I decided to work around this by extending my 'clj' starter script. I added a --pom switch which tells the script to build the classpath using the pom file in the current directory. It makes use of the build-classpath target of the maven-dependency-plugin. So now at work I can start up a Swank server simply by typing:

clj --pom "c:\dev\nwalex.com\clojure-scripts\start-swank.clj"

I have this aliased to 'swank' in my .aliases file in Cygwin.

Anyway, here's the full script:
#!/bin/bash

function init_classpath {
    # set up the classpath dynamically.
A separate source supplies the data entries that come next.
Simulation summary

Formula  Space group  Case  Theory  Remark  Result
Ga$_2$AlB$_2$P$_5$  R3m  R3m chemical order, 29% hetero-pairs  DFT (PBEsol)  -  volume 16.6 Å³ per atom
Pd$_4$Al$_3$Ga$_3$  P2/c  -  DFT (PBEsol)  doubtful  density of states within about 0.4 eV of the Fermi level 0.265 states/eV per atom
YFe$_2$C$_2$  I4/mmm  in the LaFe$_2$C$_2$ lattice  WC  -  density of states within about 0.2 eV of the Fermi level 0.664 states/eV per atom
TaVGe  Imma  [100] axis strained uniaxially by -0.8%  r2SCAN meta-GGA  -  lattice constant a 4.903 Å; lattice constant b 5.180 Å; lattice constant c 7.056 Å; density 11.29 g/cm³; mean distance to the nearest neighbour 2.623 Å; shortest distance from Ge to its first shell of neighbours 2.508 Å
Li$_2$HSbS$_4$  P1  -  r2SCAN meta-GGA  -  energy of formation -0.68 eV per atom
LuNi$_2$Si$_3$  I4/mmm  -  PET-OMat-S (machine-learned potential)  without LO-TO splitting  top optical phonon 460 cm⁻¹
Li$_3$TaO$_4$  I$\bar{4}$3m  -  HSE06 hybrid DFT  -  Poisson's ratio (Hill average) 0.239; longitudinal speed of sound in a polycrystal 5.729 km/s; transverse speed of sound in a polycrystal 3.356 km/s; elastic Debye temperature 526.9 K
Ti$_4$CuNi  P4/mmm  under 4 GPa  r2SCAN meta-GGA  -  volume 14.4 Å³ per atom
Au1 Mn3 N1  P-4m2  +3% (110) biaxial strain, out-of-plane dimension fixed  r2SCAN meta-GGA  -  mean distance to the nearest neighbour 2.218 Å; shortest distance from Au to its first shell of neighbours 2.869 Å; longest distance from Au to its first shell of neighbours 2.967 Å
MnCo$_6$Ga$_6$  Immm  -  r2SCAN meta-GGA  -  volume 13.2 Å³ per atom
WTiS$_2$Se$_2$  P$\bar{6}$m2  -2.4% equibiaxial strain in (0001)  GFN1-xTB (tight binding)  doubtful: it relaxed to a cell whose proportions differ from the given one's by over 8%  volume 17.0 Å³ per atom
GaCoF$_6$  R$\bar{3}$  [0001] axis strained uniaxially by -1.5%  PBEsol+DMFT  -  largest lasting moment of a d shell in the paramagnet 3.818 μB; largest instantaneous moment of a d shell 3.840 μB
FeCo$_4$Si  C2/m  -  r2SCAN meta-GGA  -  density of states within about 0.2 eV of the Fermi level 0.692 states/eV per atom; spin polarisation near the Fermi level -50.49 %; largest spin moment on one atom 2.882 μB
Pb2ScBiO6  R-3  +0.75% uniaxial strain along [0001]  HSE06 hybrid DFT  -  lattice constant a 5.844 Å; lattice constant c 14.36 Å; density 8.966 g/cm³; mean distance to the nearest neighbour 2.186 Å; shortest distance from Sc to its first shell of neighbours 2.114 Å; longest distance from Sc to its first shell of neighbours 2.114 Å
Sr$_2$AlTaO$_6$  P4/mmm  starting from P4/mmm structure 2  RPA@r2SCAN  -  energy of formation -3.33 eV per atom
CuNb$_{13}$O$_{33}$  C2/m  +1.5% equibiaxial strain in (100)  HSE06 hybrid DFT  -  theoretical smallest direct gap 2.434 eV; energy relative to the unstrained cell 5.617 meV/atom; mean in-plane stress, positive in tension 4.230 GPa
KAg$_2$TlSe$_2$  P$\bar{3}$m1  -  GAM  doubtful: the gap is so narrow that the bands may be inverted  mean electron mass 0.05 electron masses
Y$_2$ScMo$_9$  R$\bar{3}$m  -  DFT (PBEsol)  -  volume 18.5 Å³ per atom
Sc$_4$Te$_3$Se  Cmmm  [100] axis strained uniaxially by +2.4%  DFT (PBEsol)  -  density of states within about 0.2 eV of the Fermi level 0.590 states/eV per atom; energy relative to the unstrained cell 2.285 meV/atom; uniaxial stress, positive in tension 1.452 GPa
Pt$_7$Si  Fm$\bar{3}$m  -  PET-OMAD-S (machine-learned potential)  -  volume 14.7 Å³ per atom
BaLuP$_2$O$_8$  P$\bar{3}$m1  +1% equibiaxial strain in (0001)  BEEF-vdW  -  volume 16.5 Å³ per atom
HfGe$_3$O$_8$  P$\bar{1}$  P$\bar{1}$ chemical order, 41% hetero-pairs  DFT (PBEsol)  -  volume 10.0 Å³ per atom
Mg$_2$Zn$_5$S$_7$  R3m  -  DFT (PBEsol)  -  hole mass (harmonic mean over directions) 0.534 m_e
KMnCl$_3$  Pm$\bar{3}$m  under 4 GPa  PBEsol+SOC  -  net moment 0.00 μB per atom
BaMgAg$_2$P$_2$O$_8$  P$\bar{3}$  -  DFT (PBEsol)  -  theoretical smallest direct gap 3.075 eV
In$_2$Ga$_2$GeO$_8$  C2/m  -1% equibiaxial strain in (001)  r2SCAN meta-GGA  -  volume 12.4 Å³ per atom
Ti$_2$Co$_6$B  Fm$\bar{3}$m  -  DFT (PBEsol)  -  volume 10.5 Å³ per atom
Hf$_3$Nb$_3$Ru$_4$Ir$_2$  P4/mmm  -  DFT (PBEsol)  -  volume 16.2 Å³ per atom
Ba$_3$HfTi$_2$O$_9$  Amm2  -0.75% equibiaxial strain in (010)  r2SCAN meta-GGA  doubtful  hole mass (harmonic mean over directions) 1.338 m_e
Cr$_5$Ni$_3$  Cmmm  -  MEAM (force field)  doubtful: it relaxed to a cell whose proportions differ from the given one's by over 8%  volume 11.6 Å³ per atom
Co$_2$Cu$_4$AgPt  Pmm2  -  DFT (PBEsol)  -  density of states within about 0.2 eV of the Fermi level 0.838 states/eV per atom; spin polarisation near the Fermi level -60.56 %; largest spin moment on one atom 1.679 μB
Ti$_3$GeO  Pm$\bar{3}$m  in the Ti$_3$PbO lattice  DFT (PBEsol)  -  density of states within about 0.2 eV of the Fermi level 1.334 states/eV per atom; spin polarisation near the Fermi level 7.83 %; largest spin moment on one atom 0.413 μB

Note this includes the jline jar
    CLASSPATH=""
    for jarfile in `ls -l ~/.clojure-classpath/ | pcol 11`; do
        JAR=`cygpath --windows $jarfile`
        CLASSPATH="$CLASSPATH;$JAR"
    done
}

function init_classpath_from_pom {
    echo "Initializing classpath from pom.xml..."

    # create the classpath file
    mvn dependency:build-classpath -Dmdep.outputFile=classpath 2>&1 > /dev/null

    # store it and remove the file
    CLASSPATH=`more classpath`
    rm classpath

    # also add everything under the clojure source directories
    CLASSPATH="$CLASSPATH;./src/main/clojure;./src/test/clojure"
}
 
if [ $# -eq 0 ] ; then
    init_classpath
    stty -icanon min 1 -echo
    java -Djline.terminal=jline.UnixTerminal -cp $CLASSPATH jline.ConsoleRunner clojure.main
else
    TMPFILE=""
    while [ $# -gt 0 ] ; do
        case "$1" in
        --pom)
            init_classpath_from_pom
            ;;
        -cp|--classpath)
            CLASSPATH="$CLASSPATH;$2"
            shift
            ;;
        -e)
            TMPFILE="/tmp/$(basename $0).$$.tmp"
            /bin/echo $2 > $TMPFILE
            ARGS=$TMPFILE
            break
            ;;
        *)
            ARGS="$ARGS $1"
            ;;
        esac
        shift
    done

    if [ "$CLASSPATH" == "" ] ; then
        init_classpath
    fi

    if [ "$ARGS" != "" ]; then 
        ARGS=`cygpath --windows $ARGS`
    fi
 
    java -cp "$CLASSPATH" clojure.main $ARGS
    if [ "$TMPFILE" != "" ] ; then
        rm $TMPFILE
    fi
fi
start-swank.clj is simply:
(require 'swank.swank)
(swank.swank/start-server "nul" :encoding "utf-8" :port 4005)
Update 1: Updated script to include the src/main/clojure and src/test/clojure directories on the classpath.